Random Early Detect and streaming video

Graham Johnston johnston.grahamj at gmail.com
Mon Nov 7 19:55:44 UTC 2022


I've been involved in service provider networks, small retail ISPs, for 20+
years now. Largely though, we've never needed complex QoS, as at
$OLD_DAY_JOB, we had been consistently positioned to avoid regular link
congestion by having sufficient capacity. In the few instances when we've
had link congestion, egress priority queuing met our needs. With a new
organization there is a set of circumstances that have resulted in a long
standing business decision to apply some rate-limiting/traffic management
during times of higher utilization to a subset of traffic. This traffic
happens to be ABR streaming video traffic.

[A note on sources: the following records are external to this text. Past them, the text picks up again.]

DFT-LDA predicts that ordered Nb0.5Ta0.5O2 (Cm, monoclinic) has an electronic density of states near the Fermi level (within about 0.2 eV) of 0.557 states/eV per atom.
DFT (PBEsol) predicts that the (110) surface of LaTaN2O (Fmmm) (5.6 Å film) has an electron affinity (EA) of 2.1 eV.
PBE+D3(BJ) predicts that ordered BiI0.75Br0.25 (Cm, monoclinic) has a heat of formation of -0.5 eV atom⁻¹.
DFT (PBEsol) predicts that a substitutional silicon atom (Si_C) in a sheet of C (biaxially strained in plane by +3.2%, doped at 1 in 32) has an electron affinity (EA) of 4.3 eV.
PW91 predicts that Si7C (Amm2, orthorhombic) has an electronic density of states near the Fermi level (within about 0.4 eV) of 0.103 states/eV per atom.
DFT (PBEsol) predicts that the rocksalt ThN (001) surface (10.2 Å thick film) has an E_surf of 1.3 J m-2.
r2SCAN meta-GGA predicts that C substituting for N in rock-salt ZrN (Fm-3m) (1 in 16) has an electronic density of states near the Fermi level (within about 0.4 eV) of 0.310 states/eV per atom.
LAK gives a neutral antimony-on-tellurium antisite (Sb_Te) (site 1 of 4) in a sheet of BiSb3Se2Te4 (cell size N_atoms = 20) (remark: doubtful) an E_vac − EF of 5.1 eV.
DFT (PBEsol) gives the ordered In0.2Ga0.8P (11-20) surface (R3m, rhombohedral) (7.8 Å thick film) an ionization energy of 5.3 eV.
DFT (PBEsol) gives a neutral Ga-on-Al antisite in GaAlP2 (I-42d) (32-atom cell) a mean radial displacement of the defect's first coordination shell (positive outward) of -0.004 Å and a largest host-atom relaxation distance of 0.005 Å.
DFT (PBE) gives a neutral nitrogen vacancy (V_N) (site 7 of 8) in ScB7N8 (Cm, monoclinic) (cell size N_atoms = 48) (remark: doubtful) a M_tot per cell of 1 μ_B.
RPBE predicts that GeCSi10 (Cm, monoclinic) has an electronic density of states near the Fermi level (within about 0.4 eV) of 0.061 states/eV per atom.
DFT (PBE) predicts that the Hf2N2S (11-20) surface (P63/mmc, hexagonal) (3.6 Å thick film) has an E_surf of 1.3 J m-2.
DFT (PBE) gives the (100) surface of RhGe (Pnma) (5.7 Å film) (remark: doubtful) an electronic density of states near the Fermi level (within about 0.2 eV) of 0.658 states/eV per atom.
DFT (PBEsol) gives the ordered In0.5Ga0.5As0.5Sb0.5 (11-20) surface (P3m1, trigonal) (8.6 Å thick film) an ionization energy of 4.9 eV.
DFT (PBE) predicts that RuPdGe2 (P21, monoclinic) has a shortest interatomic distance d_min of 2.471 Å.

Simulation summary

r2SCAN gives FeNi6Pt5 [Immm] a mean atomic volume of 12.8 Å^3/atom.

r2SCAN gives PbCrPuO6 [P-31c] a mean atomic volume of 14.4 Å^3/atom.

r2SCAN gives orthorhombic LaPt10Bi intermetallic [Pmmm, no. 47] a mean atomic volume of 18.5 Å^3/atom.

r2SCAN gives trigonal K3Li2PtF9 (potassium lithium platinum fluoride) [P-3m1, no. 164] a mean atomic volume of 13.6 Å^3/atom.

r2SCAN+U predicts that Tb2Cu(SO4)2(OH)4 [P21/c] has a mean atomic volume of 10.6 Å^3/atom. As measured, it has a volume of 10.72 Å³/atom (293 K, diffraction).

r2SCAN+rVV10 gives tetragonal Rb2SeBr4Cl2 [I4/mmm, no. 139] a mean atomic volume of 30.4 Å^3/atom.

r2SCAN+rVV10 predicts that trigonal ThSnCl6 (thorium tin chloride) [P-31c, no. 163] has a mean atomic volume of 30.4 Å^3/atom.

r2SCAN predicts that tetragonal LiPaAsN [P4/nmm, no. 129] has a mean atomic volume of 16.6 Å^3/atom.

r2SCAN predicts that monoclinic La3Ga2 intermetallic [C2/c, no. 15] has a mean atomic volume of 28.2 Å^3/atom.

r2SCAN+rVV10 gives Ba5InI4 [I4/m] a mean atomic volume of 43.8 Å^3/atom.

r2SCAN predicts that Th2Ni17-type Y2Zn17 has a mean atomic volume of 15.4 Å^3/atom. Measurements on Y2Zn17 (R-3m) find a volume of 16.07 Å³/atom (diffraction).

r2SCAN+rVV10 gives cubic Cs4SrCa3Br12 (cesium strontium calcium bromide) [Im-3m, no. 229] a mean atomic volume of 37.4 Å^3/atom.

r2SCAN+rVV10 predicts that monoclinic Rb3LiCe2Se6 (rubidium lithium cerium selenide) [C2/m, no. 12] has a mean atomic volume of 30.7 Å^3/atom.

r2SCAN predicts that Na2Cu2CrS4 [Cm] has a mean atomic volume of 18.0 Å^3/atom.

r2SCAN+rVV10 gives tetragonal Ba2PaSbS6 [P4/mmm, no. 123] a mean atomic volume of 28.2 Å^3/atom.

r2SCAN gives Ce2Fe12P7 [P-6] a mean atomic volume of 12.5 Å^3/atom.

r2SCAN+rVV10 predicts that monoclinic BaCa2LaTe4 (barium calcium lanthanum telluride) [P2/m, no. 10] has a mean atomic volume of 34.8 Å^3/atom.

r2SCAN+rVV10 predicts that K3CeP2S8 [P21/c] has a mean atomic volume of 25.7 Å^3/atom. Measurements on it find a volume of 26.32 Å³/atom (diffraction).

r2SCAN+rVV10 predicts that triclinic CaMg(HAsO4)2·2H2O [P-1, no. 2] has a mean atomic volume of 10.4 Å^3/atom.

r2SCAN gives tetragonal HfZrPt intermetallic [P4/mmm, no. 123] a mean atomic volume of 19.6 Å^3/atom.

r2SCAN+rVV10 gives tetragonal In2ZrCl5F [I4mm, no. 107] a mean atomic volume of 26.2 Å^3/atom.

r2SCAN gives monoclinic Rh2Pt2Cu intermetallic [C2/m, no. 12] a mean atomic volume of 14.0 Å^3/atom.

r2SCAN predicts that monoclinic Pt2TiAl intermetallic [C2/m, no. 12] has a mean atomic volume of 15.0 Å^3/atom.

r2SCAN gives orthorhombic V12CoAl3 intermetallic [Pmmm, no. 47] a mean atomic volume of 13.3 Å^3/atom.

r2SCAN gives tetragonal La2RhCu3As4 (lanthanum rhodium copper arsenide) [P-4m2, no. 115] a mean atomic volume of 18.4 Å^3/atom.

r2SCAN predicts that monoclinic SrCa6Ir intermetallic [C2/c, no. 15] has a mean atomic volume of 40.6 Å^3/atom.

r2SCAN+rVV10 predicts that NaPaI4 [C2/m] has a mean atomic volume of 39.5 Å^3/atom.

r2SCAN predicts that orthorhombic YNiB4 (yttrium nickel boride) [Pbam, no. 55] has a mean atomic volume of 9.6 Å^3/atom.

r2SCAN+U gives tetragonal Ba2YMn3O8 (barium yttrium manganese oxide) [P4/mmm, no. 123] a mean atomic volume of 12.8 Å^3/atom.

r2SCAN gives LaPd6Bi [P4/mmm] a mean atomic volume of 17.9 Å^3/atom.

r2SCAN+rVV10 predicts that orthorhombic Cs2IrS2 (cesium iridium sulfide) [Immm, no. 71] has a mean atomic volume of 28.2 Å^3/atom.

r2SCAN predicts that tetragonal MnRh4CuIn2 intermetallic [P4/mmm, no. 123] has a mean atomic volume of 14.9 Å^3/atom.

Computed values

Compound; Symmetry; Case; Theory; Remark; Result
Ge4NiPd3; Pm; -; rev-vdW-DF2; -; DOS near EF (about ±0.4 eV) 0.306 states/eV per atom
Pb7S3Se4; Cm; -; HISS; -; "calculated widest DOS gap near the Fermi level EF 0.937 eV; calculated energy gap between occupied and unoccupied states 0.937 eV"
HgSSeZn; R3m; (11-20)-oriented surface, film thickness 8.1 Å; r2SCAN meta-GGA; -; EA 4.36 eV
Mg3Pb4Se7; C2/m; (110)-oriented surface, film thickness 8.0 Å; vdW-DF2; doubtful: it includes the strain energy of another functional's geometry; γ_surf 0.29 J m⁻²
La2Se3; R-3c; P-on-Se substitution (P(Se)), P doping level: 8.33%; HSE06 hybrid DFT; -; "a-axis lattice constant 7.624 Å; c lattice constant 19.94 Å; average distance from the dopant site to its 4 nearest neighbors 3.005 Å; ΔV/V (per-atom volumes) -0.079 %"
Br4Cs2InK; I4/mmm; -; DFT (PBEsol); -; "direction-averaged optical dielectric constant 3.317; polarization-averaged long-wavelength refractive index 1.821"
InN8Sc5Y2; P4/mmm; neutral Sc vacancy (V(Sc)) (site 1 of 2), cell size N_atoms = 32; DFT (PBEsol); doubtful: the moment doesn't fit the electron count, so bands are partly filled on this k-mesh; "net spin magnetisation per cell 0.773 μ_B; maximum atom-resolved spin moment 0.103 μ_B"
CuAl6; Fmmm; -; DFT (PBEsol); -; DOS near EF (about ±0.4 eV) 0.350 states/eV per atom
Mg2Rh2Si; P4/mbm; -; r2SCAN meta-GGA; -; DOS near EF (about ±0.4 eV) 0.378 states/eV per atom
beta1-AlCu3; -; Mg-on-Al substitution (Mg(Al)), 1 of 8 replaced; HSE06 hybrid DFT; -; DOS near EF (about ±0.4 eV) 0.223 states/eV per atom
Au2Mg2Y; I4/mmm; (100)-oriented surface, film thickness 8.1 Å; HSE06 hybrid DFT; doubtful: it includes the strain energy of another functional's geometry; γ_surf 0.95 J m⁻²
Ni2CuTeS5; Cm; -; rVV10; -; average volume per atom 17.6 Å³ per atom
1. orthorhombic NiZn6 [Cmcm], Al substitutional on Zn (next to 2 Ni and 7 Zn), 1 in 24: DFT-HSE06 density of states within about 0.4 eV of the Fermi level 0.207 states/eV per atom
2. tetragonal RuRh2Pt [I-4m2], neutral Pt on the Ru site, 32-atom cell: DFT-HSE06 density of states within about 0.4 eV of the Fermi level 0.907 states/eV per atom
3. L12 VIr3, As substitutional on Ir, 4.17% As: DFT-PBEsol density of states within about 0.4 eV of the Fermi level 0.752 states/eV per atom
4. Ga3Al5N7As [Cm]: DFT-HSE06 density of states within about 0.4 eV of the Fermi level 0.016 states/eV per atom
5. rhombohedral Pt2Cu2Al [R-3m], neutral vacant Al site, 35-atom cell: DFT-r2SCAN density of states within about 0.4 eV of the Fermi level 0.518 states/eV per atom
6. Ge15C [P1], neutral Ge vacancy (site 11 of 15), 32-atom cell: DFT-HSE06 density of states within about 0.4 eV of the Fermi level 0.133 states/eV per atom
7. rhombohedral Sc4Pd3In [R-3m], neutral Pd on the In site, 32-atom cell: DFT-r2SCAN density of states within about 0.4 eV of the Fermi level 0.633 states/eV per atom
8. tetragonal CoPt4 [I4/mmm], Fe substitutional on Co, 1 in 5: SOGGA density of states within about 0.4 eV of the Fermi level 1.251 states/eV per atom, spin polarisation near the Fermi level -13.82 %, net spin moment of the cell 15.32 μB, largest spin moment on one atom 3.046 μB
9. cubic BaW4O12 [Im-3m], Sn substitutional on W, 1 in 8: DFT-HSE06 density of states within about 0.4 eV of the Fermi level 0.073 states/eV per atom
10. NiCuSn2 [Pmma], neutral Ni vacancy, 32-atom cell: BLYP density of states within about 0.4 eV of the Fermi level 0.473 states/eV per atom
11. trigonal WMo2CrN4 [P3m1], Ti substitutional on Cr (site 2 of 2), 25% Ti: DFT-HSE06 density of states within about 0.4 eV of the Fermi level 0.322 states/eV per atom
12. cubic BaSrNiSbO6 [F-43m]: DFT-PBEsol density of states within about 0.4 eV of the Fermi level 0.318 states/eV per atom, shear modulus (Hill average) 93.90 GPa, Young's modulus (Hill average) 234.9 GPa, highest zone-centre vibration of the computed cell 669.4 cm⁻¹, Poisson's ratio (Hill average) 0.251, longitudinal speed of sound in a polycrystal 6.469 km/s
13. Ba2RhNi [R3m], neutral Ni-on-Rh antisite, 28-atom cell: SOGGA density of states within about 0.4 eV of the Fermi level 0.981 states/eV per atom, net spin moment of the cell 0.031 μB, largest spin moment on one atom 0.001 μB
14. Zr2Ir3PtSi4 [C222], Hf substituting for Zr, 1 in 6: DFT-HSE06 density of states within about 0.4 eV of the Fermi level 0.268 states/eV per atom
15. trigonal SrMgPt2Si2 [P-3m1], neutral native Mg interstitial, 54-atom cell: OFR2 density of states within about 0.4 eV of the Fermi level 0.366 states/eV per atom
16. tetragonal BaLaO [P4/nmm], neutral La on the Ba site, 24-atom cell: DFT-r2SCAN density of states within about 0.4 eV of the Fermi level 1.156 states/eV per atom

According to LAK on r²SCAN geometries, an O atom (bonded to 3 In; to 4 In without the defect; 3.36 Å from the defect) at an O vacancy holding one H (charge +1; as H on metal; the missing O was bonded to 2 In and 1 Ga; nearest metals Ga at 1.8 Å, In at 2.6 Å, In at 2.6 Å, Ga at 2.9 Å and In at 3.6 Å) in In-Ga-O in the amorphous phase (In:Ga at. ratio 3:1) (remark: such values missed their lab check; a learned potential made the glass; the sign means little, as η is near 1) has a ¹⁷O C_Q of -3.11 MHz.
According to r²SCAN+rVV10, RuCpEt(CO)2 adsorbed on bare Ru(0001) (coverage 0.99 per nm², reacted: split into RuC8H10O (on Ru) and CO (on Ru), 1 Ru-C bond opened) (remark: this method missed its lab check; other products may be lower) has an E_ads for reactive adsorption from the gas phase (negative if exothermic) of -3.71 eV.
According to LDA, Al/Ta co-substituted HfO2 (monoclinic, P21/c) with cation fractions of 3.12% and 3.12%, respectively (0 GPa, Hf30AlTaO64 quasirandom supercell, single configuration) (remark: not checked against measurements) has a min(a_pc, b_pc, c_pc) of 5.035 Å, a length of the middle pseudocubic axis of 5.117 Å and a longest edge of the pseudocubic cell of 5.213 Å.
At the r²SCAN+rVV10 level, one K atom on suspended single-layer 1H-MoS2 with a pair of neighbouring V_S in the upper face (activated state for permeation through the membrane) shows a signed height from the midplane of the layer, positive above of -0.70 Å, a q_Bader(K) of 0.64 e, a Hirshfeld magnetic moment of K of 0.02 Bohr magnetons, a total spin moment M_tot of 1 Bohr magnetons, a distance of closest approach between K and S atoms of 2.61 Å and a distance of closest approach between K and Mo atoms of 2.77 Å.
At the r²SCAN with semicore states level, an O atom (bonded to 1 In and 3 Zn at 1.92 to 2.29 Å) (the higher in coupling of 2 such) in amorphous In-Ga-Zn-O (In:Ga:Zn = 1:1:2) (quenched structure 6, no defects) (remark: such values missed their lab check; a learned potential made the glass) shows a ¹⁷O C_Q of 3.30 MHz.
At the LDA level, tetragonal (P42/nmc) HfO2:La,F with La at a cation-site fraction of 3.12% and F at an anion-site fraction of 1.56% (0 GPa, Hf31LaO63F quasirandom supercell, single configuration) (remark: the same calculation in r2SCAN+rVV10 missed its lab check; the tetragonal cell is distorted, and is tetragonal only on average) shows a ⟨ε^S⟩, static relative permittivity of 42.7, a smallest eigenvalue of the static ε_r tensor at zero strain change of 20.0, an intermediate principal static dielectric constant at constant strain of 48.7 and a largest eigenvalue of the static dielectric tensor at fixed strain of 59.5.
At the ωB97M-V without VV10//ωB97X-D3(BJ) level, gaseous FeCl3 (name: iron trichloride) shows a permanent dipole moment of 0.00 D.
At the r²SCAN+rVV10//rev-vdW-DF2 level, the reaction iPr-amd* → CH3CH(CH3)NCCH3* + CH3CH(CH3)N* on Al-terminated θ-CuAl2(001) (iPr-amd: N,N'-diisopropylacetamidinate) (remark: the same calculation in rev-vdW-DF2 missed its lab check) shows an intrinsic activation energy of the surface step, from the adsorbed reactant of 0.38 eV.
At the r²SCAN+rVV10 level, a surface Ga atom (bonded to 3 N, and to O of the adsorbate; 0.1 Å above the adsorbate-free surface's top heavy atom) beside reacted EtOH (split into C2H5O (on Ga) and H (on N)) on clean GaN(10-10) surface (θ = 1.01 nm⁻²) (remark: other products may be lower) shows a shortest Ga-N bond distance of 1.94 Å, a maximum bond distance r_max(Ga–N) of 1.96 Å and a d(Ga–O_ads) of 1.81 Å.
According to r2SCAN, a Ga atom (bonded to 4 O; 2.49 Å from the defect) at interstitial H (charge -1; as a hydroxyl; nearest metals Ga at 2.5 Å, Zn at 2.6 Å, Ga at 2.6 Å, In at 2.8 Å and Ga at 3.0 Å) in amorphous InGaZnO4 (cooled at 270 K/ps) (remark: not checked against measurements; a learned potential made the glass; metals trap two of the electrons, and in HSE06 such forms are almost never as stable as charge +1; includes a lasting rearrangement of the glass; without the cell's charged background, about 0.2 eV higher per unit of positive charge; with the core hole its sign may differ) has an initial-state chemical shift of the Ga 1s binding energy from its mean in the defect-free film of 0.50 eV and an initial-state ΔBE(Ga 1s) vs. the same atom without the defect of 0.45 eV.
According to ωB97M-V//ωB97X-D3(BJ), gaseous Zr(SiH3)Cl3 (name: trichloro(silyl)zirconium) (remark: not checked against measurements) has an IE_v of 9.66 eV, an adiabatic IE of 8.95 eV, an electron affinity (vertical) of 1.42 eV, an adiabatic electron affinity (AEA) of 1.89 eV and an E(neutral) − E(anion) at the anion's equilibrium geometry of 2.27 eV.
At the r²SCAN+rVV10//rev-vdW-DF2 level, the surface reaction HCOOH_ads → COOH_ads + H_ads on Rh(111) with 6.0 × 10¹⁴ cm⁻² of preadsorbed CO (1.01 nm² of surface per periodic cell) (remark: not checked against measurements; the slab's lower magnetic state isn't used) shows an energy of reaction with all species adsorbed separately of -0.52 eV.
At the HSE06 on r²SCAN geometries level, an O atom (bonded to 3 Ga; 3.78 Å from the defect) at interstitial H (charge -1; as H on metal; nearest metals Ga at 1.6 Å, Ga at 2.8 Å, Ga at 2.9 Å, Ga at 3.0 Å and Ga at 3.2 Å) in amorphous Ga2O3 (remark: such values missed their lab check; a learned potential made the glass; usually not the lowest form at this charge) shows a ¹⁷O C_Q of 7.40 MHz.
According to r2SCAN, dual cation-doped m-ZrO2 (P21/c) with Al on 6.25% and Sc on 6.25% of cation sites and charge-compensating vacancies on 3.12% of O sites (0 GPa, Zr28Al2Sc2O62 quasirandom supercell, single configuration) (remark: not checked against measurements) has an ε_∞ (mean) of 4.69.
At the a collision-limit estimate on ωB97M-V//PBE0-D3(BJ) level, the gas-phase reaction AlCl(NH2)2 → AlCl(NH2) + NH2 (remark: not checked against measurements) shows an upper limit of log10 k∞ (k∞ in s⁻¹) at 200 °C of -31.9, an upper limit of log10 k∞ (k∞ in s⁻¹) at 300 °C of -23.1 and an upper limit of log10 k∞ (k∞ in s⁻¹) at 400 °C of -17.0.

The thought was that a little
bit of packet loss that comes from RED or WRED could largely be absorbed in
the ABR playback client's innate behavior, and yes, possibly a drop in
video profile. These are acceptable business outcomes in this case. The
question I have for the smart people of this list is, given the specific
application that is receiving this treatment, is there any reason to apply
a RED behavior any appreciable amount before the bandwidth limit for this
application? It makes sense to me for interactive TCP traffic where you
want to apply some artificial control to the TCP window, but I *feel* like
ABR streaming video was designed to expect congestion, at least as the edge
of the customers home, and combine that with the buffering and we should
adjust the drop profile to kick in at a higher percentage. Today we use 70%
to start triggering the drop behavior, but my head tells me it should be
higher. The reason I am saying this is that we are dropping packets ahead
of full link congestion, yes that is what RED was designed to do, but I
surmise that we are making this application worse than is actually intended.

Hopefully my targeted vagurey has still left enough context intact to
receive some useful commentary back.